Embellishing credentials is an exceptionally bad idea, whether it’s done in self-promotion, or or done deliberately to hoodwink the public, or done mistakenly because someone didn’t do elemental fact-checking. Yet in the global warming issue, we see instances where a major organization promoted the chairman of the Intergovernmental Panel on Climate Change (IPCC) as a Nobel laureate when he is not, and another organization similarly promoting a prominent IPCC scientist as a Nobel laureate when he is not, and the long-term promotion of book author Ross Gelbspan as a Pulitzer winner when he is not, a problem first revealed long ago by Steve Milloy and expanded upon at this blog. But now, let’s examine Gelbspan’s other small problem, the “Climate Change Expert” label.

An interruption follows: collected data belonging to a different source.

HSE06 (partly with r²SCAN force constants) + T-matrix predicts that In on Be's site in wurtzite BeO (space group P63mc) (charge -1) (remark: not checked against measurements; the defect's scattering is probably a little low; a weak resonance can come from the cell's size; from a small supercell, whose images affect the defect strongly) has a phonon frequency at the scattering resonance of 3.2 THz.

B2GP-PLYP-D3(BJ)//ωB97X-D3(BJ) gives gaseous RuH2(CO)3 (name: tricarbonyldihydridoruthenium) (remark: not checked against measurements) a vertical ionization energy of 9.51 eV, an adiabatic IE with rearrangement upon ionization of 7.98 eV, an EA_vert of 1.43 eV, an EA (adiabatic) of 1.77 eV and an anion vertical electron detachment energy (VEDE) of 1.95 eV.

r²SCAN+rVV10 gives the etch step (*O)2SiF2 + HCOOH(g) → (*O)SiF2(OCHO) + *OH (HCOOH breaking the Si-O back bond) on silanol-terminated alpha-quartz SiO2 (0001) surface, 9.7 OH nm⁻², all geminal (A = 1.44 nm² per surface cell) (remark: not checked against measurements) an adsorption energy of the unreacted molecule (negative = exothermic) of -0.78 eV, a product energy with respect to the separated reactants of 0.57 eV and a reaction energy relative to the separated reactants, at the most favorable site found of 0.05 eV.

rev-vdW-DF2 predicts that O2* on O-precovered Ru(10-15), 8.9 O nm⁻² (lateral cell area: 1.35 nm²) (remark: the layer rearranges into a higher form than its reference, and a lower one may exist; the search may have missed a lower arrangement of the layer) has a shortest interfacial O–Ru bond, adsorbate O to surface Ru of 1.95 Å and an adsorbate O–O bond length of 1.36 Å.

DFT-LDA predicts that monoclinic (P21/c) HfO2 with Er on 6.25% of the cation sites and compensating vacancies on 1.56% of the O sites (clamped to the polar phase's (111) plane at 0% biaxial strain, in its own lowest orientation, one quasi-random Hf30Er2O63 cell) (remark: not checked against measurements; the monoclinic phase is strongly distorted) has an average clamped static dielectric constant of 22.9, a strain-clamped static permittivity along the film normal, long axis at ~55° and twofold axis at ~55° to the normal, normal within its acute angle of 21.2, an average ion-clamped dielectric constant ε∞ of 4.92, a smallest principal component of the clamped static dielectric tensor of 16.3, an intermediate principal value of the clamped static dielectric tensor of 21.7 and a largest principal static dielectric constant at fixed strain of 30.5.

HSE predicts that amorphous indium gallium zinc oxide (In:Ga:Zn = 1:1:4 in atomic ratio) with interstitial hydrogen (sample-averaged, EF = CBM, ½H2 reference) (remark: a learned potential made the glass; the activation energy is too high, to judge by measurements) has a combined formation (lowest) and long-range migration energy, E_f + Eb, in the +1 charge state of 0.30 eV.

r²SCAN+rVV10//rev-vdW-DF2 gives the elementary step BH3* → BH2* + H* on B-covered Rh(111) with 23.8 preadsorbed B atoms per nm² (lateral cell area: 1.01 nm²) (remark: not checked against measurements; the surface itself rearranges; the layer rearranges into a lower form than its reference; an adsorbed state may be short-lived; the layer has a lower arrangement that the search missed; the slab's lower magnetic state isn't used) an energy change of the surface reaction, each species adsorbed on its own of 0.11 eV.

B2GP-PLYP-D3(BJ)//ωB97X-D3(BJ) gives the gas-phase dissociation BCl(NMe2) → B(NMe2) + Cl (remark: not checked against measurements) a bond dissociation energy at 0 K of 3.78 eV.

r²SCAN predicts that Si-terminated NiSi(100) surface, MnP structure type, atomically flat and clean ((Ni) subsurface layer 0.87 Å below the top layer as cut, p(1×1) cell) (remark: not checked against measurements) has a fraction of electrons reflected into a different band of 0.23.

r²SCAN+rVV10 predicts that a freestanding (010)-oriented ZrO2 thin film 6 cation layers thick, cut from the ferroelectric orthorhombic Pca2_1 phase (polar axis ∥ c, double-sided H2O adsorption at 3 per 27 Å² per face) (remark: the same calculation in HSE06 missed its lab check; some molecules are loosely bound and turn easily; sensitive to the arrangement of H; the k-mesh can miss a band edge) has an E_vac − E_VBM(bulk) averaged over both surfaces of 6.36 eV.

ωB97M-V//ωB97X-D3(BJ) predicts that O-atom loss on electron ionization of gaseous AsOBr2 (products: AsBr2⁺ + O + 2 e⁻) (remark: not checked against measurements) has a 0 K thermochemical limit for the reaction of 11.67 eV.

ωB97M-V//ωB97X-D3(BJ) predicts that gaseous AuBr2⁺ (singlet, rearranged, cation of: gold dibromide) (remark: a ground state's spin is unsure; the ion may have a lower form) has an electronic energy difference (triplet minus singlet) of 0.29 eV.

ωB97M-V//ωB97X-D3(BJ) predicts that the gas-phase DI process e⁻ + SeO2(OH) → 2e⁻ + SeO2⁺ + OH (remark: not checked against measurements) has a 0 K thermochemical limit for the reaction of 12.61 eV.

LAK on r²SCAN geometries gives a Ga atom (bonded to 4 O; 3.49 Å from the defect) at interstitial H (charge -1; as H on metal; nearest metals Zn at 1.7 Å, Zn at 1.8 Å, Zn at 1.9 Å, Ga at 3.1 Å and Ga at 3.5 Å) in a-GaZnO (Ga:Zn = 2:1) (remark: such values missed their lab check; a learned potential made the glass; usually not the lowest form at this charge; includes a lasting rearrangement of the glass) a ⁷¹Ga quadrupolar coupling constant C_Q of 12.3 MHz.

DD-r²SCAN predicts that P on Si's site in β-Si3N4 (space group P63/m) (net spin 1 μB at charge 0 and 0 μB at charge -1, in a metastable form at charge 0) (remark: one charge is never the lowest (negative U); it has rearranged away from the named sites) has a configuration coordinate displacement ΔQ for the 0/-1 transition of 8.24 amu^½ Å and a largest atomic displacement between the 0 and -1 charge states of 1.37 Å.

binary-encounter-Bethe (BEB) theory on Hartree-Fock orbitals with an ωB97M-V threshold gives gaseous CuCp(py) (name: (cyclopentadienyl)(pyridine)copper) (remark: not checked against measurements; its ionization threshold is unsure; Hartree-Fock's electronic state may differ from DFT's) a total ionization cross section at an incident electron energy of 8 eV of 0.759 Å², a total ionization cross section at an incident electron energy of 10 eV of 1.81 Å², a total ionization cross section at an incident electron energy of 12 eV of 2.97 Å², a total ionization cross section at an incident electron energy of 15 eV of 5.25 Å², a total ionization cross section at an incident electron energy of 20 eV of 9.71 Å² and a total ionization cross section at an incident electron energy of 30 eV of 17.1 Å².

ωB97M-V//r²SCAN+rVV10 gives the reaction OH* + nPrCOOH → C4H7O2* + H2O (nPrCOOH = butanoic acid) on a-Al2O3 with an OH site density of 7.2 sites/nm² (slab cell with a surface area of 1.11 nm²) (remark: r2SCAN+rVV10 missed its lab check on barriers; one patch of a glass that a learned potential made; the slab has a lower form) a ΔE‡ (from the adsorbed state) of 0.51 eV and a transition-state energy referenced to the reactants at infinite separation of -0.97 eV.

GGA-PBEsol gives Ruddlesden-Popper Sr2TiO4 in which La occupies 1 of the Sr sites and Sc occupies 1 of the Ti sites in each 4-formula-unit cell (stress-free P1 structure, lowest-energy arrangement identified) (remark: not checked against measurements) a lowest zone-centre optical mode frequency (28-atom cell, LO–TO splitting neglected) of 65 1/cm and a highest optic-mode wavenumber at the Brillouin-zone centre (cell of 28 atoms, LO–TO splitting omitted) of 808 1/cm.

HSE06 (partly with r²SCAN force constants) + T-matrix and Boltzmann transport predicts that Fe(Ga) in GaN (1×10^20 uncharged defects per cm³, each with 5 unpaired electrons) (remark: the same calculation in r2SCAN missed its lab check; leaves out scattering by the defect's spin or reorientation) has a mode-averaged phonon-defect scattering rate at 1 THz with only the interatomic force constants (IFCs) perturbed of 0.0099 ns⁻¹, a mode-averaged phonon-defect scattering rate at 1.5 THz with only the interatomic force constants (IFCs) perturbed of 0.048 ns⁻¹, a mode-averaged phonon-defect scattering rate at 2 THz with only the interatomic force constants (IFCs) perturbed of 0.14 ns⁻¹, a mode-averaged phonon-defect scattering rate at 3 THz with only the interatomic force constants (IFCs) perturbed of 0.58 ns⁻¹, a mode-averaged phonon-defect scattering rate at 4 THz with only the interatomic force constants (IFCs) perturbed of 1.9 ns⁻¹ and a mode-averaged phonon-defect scattering rate at 6 THz with only the interatomic force constants (IFCs) perturbed of 3.4 ns⁻¹.

HSE06 on r²SCAN geometries predicts that a Zn atom (with a share of the trapped electrons; neighbours O at 1.97, 1.98 and 2.09 Å; nearest metal In at 2.58 Å; 1.84 Å from the defect) at an O vacancy (charge 0; the missing O was bonded to 2 In and 2 Zn; nearest metals In at 1.7 Å, Zn at 1.8 Å, In at 2.4 Å, Ga at 3.0 Å and Zn at 3.5 Å) in amorphous InGaZnO4 (a-InGaZnO4) (remark: such values missed their lab check; a learned potential made the glass; includes a lasting rearrangement of the glass) has a ⁶⁷Zn quadrupolar coupling constant C_Q of 13.8 MHz and an asymmetry parameter η of the electric field gradient tensor of 0.82.

r²SCAN-D4//ωB97X-D3(BJ) gives the ionizing collision of an electron with a free HC3N molecule producing CHCC + N⁺ + 2e (parent molecule: cyanoacetylene) a 0 K thermochemical limit for the reaction of 22.96 eV.

CCSD(T)//ωB97X-D3(BJ) gives the gas-phase dissociative ionization e⁻ + Sc(vinyl)Cl2 → Sc(vinyl)Cl⁺ + Cl + 2 e⁻ (remark: not checked against measurements) a 0 K thermochemical limit for the reaction of 11.71 eV.

r²SCAN+rVV10 with HSE06 band edges predicts that In(W) in 2H-WS2 (remark: this method missed its lab check) has a (0/-) acceptor level above the valence band of 0.45 eV, a (0/-) acceptor level below the conduction band of 1.13 eV, a (-/2-) double acceptor level above the valence band of 1.12 eV and a (-/2-) double acceptor level below the conduction band of 0.46 eV.

r²SCAN+rVV10 predicts that a freestanding anatase (I41/amd) TiO2 (001) slab with 6 cation layers (2×2 periodicity, peroxide formed by adding 2 O to each face per 57 Å² cell) (remark: not checked against measurements) has an average bond length d_avg of surface O coordinated to 2 metal atoms of 1.84 Å, a mean Bader charge qB of μ_2-O at the surface of -1.10 e, an average bond length d_avg of surface O coordinated to 3 metal atoms of 1.94 Å, a mean Bader charge qB of μ_3-O at the surface of -1.19 e, a mean bond length of peroxide O bound to 1 cation (at the surface) of 1.88 Å and a mean Bader charge of peroxide O bound to 1 cation (at the surface) of -0.46 e.

LC-ωPBE-D3(BJ)/SMD//B3LYP-D4 gives the reaction SiH2(OH)-SiH3 + H2O (Si-Si cleavage, aqueous, Si cluster model) (pure water, 3 explicit water molecules added, direct reaction, no adduct formed) (remark: this method missed its lab check) a ΔGRC relative to isolated reactants (T = 25 °C) of 13.5 kJ/mol, a ΔG‡ relative to separated reactants at 25 °C (TS1: Si–O forming, Si–Si breaking, H transfer) of 117.7 kJ/mol, a ΔG of the intermediate vs. separated reactants (bond broken, new group bound to the center, 25 °C) of 95.5 kJ/mol and a free energy of the product complex with respect to the isolated reactants at 25 °C of -82.2 kJ/mol.

r²SCAN predicts that cubic RuAl (space group Pm-3m) (uniaxial strain εzz, z ⊥ (100), εxx = εyy = εxy = 0) (remark: run without spin, though a magnetic state lies lower at the highest stress) has a true stress at 1.2% tensile strain of 3.97 GPa, a true stress at 3% tensile strain of 9.34 GPa, a true stress at 6% tensile strain of 16.9 GPa, a true stress at 9% tensile strain of 23.1 GPa, a true stress at 12% tensile strain of 28.2 GPa and a true stress at 15% tensile strain of 32.3 GPa.

RPBE//r²SCAN+rVV10 predicts that the removal of one surface atom as AlCl3(g) on initially bare AlN(10-10), after adsorbing 9.7 HCl per nm² (0.93 nm² cell) (remark: not checked against measurements; a rebuilt layer, which a real surface needn't reach; an upper bound) has an E_removal (easiest site found, any ligands from the surface) of 0.05 eV.

HSE gives an interstitial O2 molecule in amorphous In-Ga-Zn oxide (In:Ga:Zn = 4:1:1) (cavity-adjacent position occupied in the 0 charge state by spin-triplet O2, both O atoms uncoordinated by metal) (remark: a learned potential made the glass; not checked against measurements, and a related check on crystals missed; one site in one model) an effective correlation energy U of 0.73 eV.

harmonic transition-state theory on r²SCAN+rVV10//rev-vdW-DF2 gives the dissociation of adsorbed Mo(NH3)F into adsorbed Mo(NH2)F and H on Mo/N-terminated β-Mo2N(001) (remark: the same calculation in rev-vdW-DF2 missed its lab check on barriers) a base-10 logarithm of the forward reaction rate constant in s⁻¹ at 200 °C of 5.6, a base-10 logarithm of the forward reaction rate constant in s⁻¹ at 300 °C of 6.6, a base-10 logarithm of the forward reaction rate constant in s⁻¹ at 400 °C of 7.4 and a log10 of the reverse rate coefficient in s⁻¹ per surface site at 300 °C, for unit coverages of the reacting species of -3.1.

r²SCAN on r²SCAN+rVV10 geometries predicts that a surface Mo atom (bonded to 2 O and 10 Mo, and to O of the adsorbate; 1.1 Å below the adsorbate-free surface's top heavy atom) beside intact adsorbed MeOH on (110) surface of molybdenum with a 2×1 superstructure of oxygen in threefold hollows at half-monolayer coverage (areal coverage of 0.89 per square nanometer) has a Q_Bader of Mo (ground state) of 0.70 e and a Bader charge of Mo with the core hole (hole charge included) of 0.24 e.

RPBE gives the β-Sn (503)[010] symmetric tilt grain boundary (remark: not checked against measurements; the work of separation may be too high; the cut leaves faces that lie above the crystal's plain ones; may depend on the cell's size; the boundary is a wide layer) a work of separation per unit area of 0.44 J m⁻².

DFT-LDA gives CaHfO3 perovskite (space group 62 (Pnma), zero applied stress, pseudo-cubic basis with c ≥ b ≥ a) (remark: the same calculation in r2SCAN+rVV10 missed its lab check) a soft phonon frequency for polarization along a of 86 1/cm, a soft TO mode frequency for E ∥ b of 186 1/cm, a soft-mode wavenumber along c of 186 1/cm, a soft-mode fraction of the ionic dielectric tensor component ε_ion,aa of 0.29, a proportion of the ionic dielectric response along b arising from the soft phonon of 0.27 and a proportion of the ionic dielectric response along c arising from the soft phonon of 0.27.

Screencaptures are worth a thousand words – click on each to enlarge it. First, we have the note at the bottom of the “Impact and Awards” sidebar on pg 4 of the Center for Public Integrity’s December 2009 “Public i” newsletter, proclaiming Gelbspan to be an “expert on global warming“.
Then we have a California organization (promoting passage of a community electricity purchasing law) displaying praise from “Energy Industry & Climate Experts”. Note the “Pulitzer” designation…
And for good measure, a web site documenting ‘a dramatically warming earth’ where Gelbspan is a “global warming expert” on their Glacier Advisory Board.
[ 8/14/15 Author’s addition: Piling on, with an item out of my July 29, 2015 blog post]:
Keep in mind what Gelbspan says at his own web site, and at his 1996-7 era bio, he is a retired reporter / editor having only a B.A. degree and some “post-graduate study” in the area of global politics/community service. He has no degrees in science, nor any demonstrated in-depth comprehension of specialized climate science areas. With his long-term out-of-hand dismissal of skeptic scientists’ work, it is plausible that I have more knowledge of the issue than he does – both sides of it.
Now let me interject a personal note, to set up the problem in the final screencapture below. In a manner hardly different than Greenpeace’s page of experts,* [12/5/17 Author’s edit: broken link, works here] the Heartland Institute has pages for its topic experts, and I still find it rather amusing that I am among them here.* [3/7/17 Author’s edit: More recently, Heartland has renamed its people collection as “Who We Are,” thus I must now refer to the archive link where I was labeled as an “expert.] In my 9/15/10 AmericanThinker article, I said in self-deprecation, “I’m just a semi-retired idiot graphic artist”, and regarding my designation as ‘topic expert’ at Heartland, I advocated for a non-traditional clarification about that early on. It was overruled in favor of their standard curriculum vitae format. At least I gave it a shot.
Therein lies a problem for Gelbspan: given all those mentions of him being an “expert”, especially when an uninformed person might misinterpret them, where has he rejected or corrected those labels? And what explains all those other numerous instances where he apparently decided not to offer his “Pulitzer co-recipient” backpedal tactic?
The problem comes home to roost with this screencapture, where we are told on no uncertain terms that he was “one of Al Gore’s key climate change advisers“.
With no science expertise to speak of, and likely little knowledge or comprehension of skeptic scientists’ detailed assessments, how could he possibly deserve the label of “key climate change adviser”?
Now consider how well this could work out for Al Gore, if the science conclusions of the IPCC collapse in the face of overwhelming criticism from skeptic climate scientists. All he needs to say is he was misled by a charismatic reporter who passed himself off as a Pulitzer winner. For good measure, Gore could also say he was misled by one other person having too close of ties to Gelbspan, Kalee Kreider.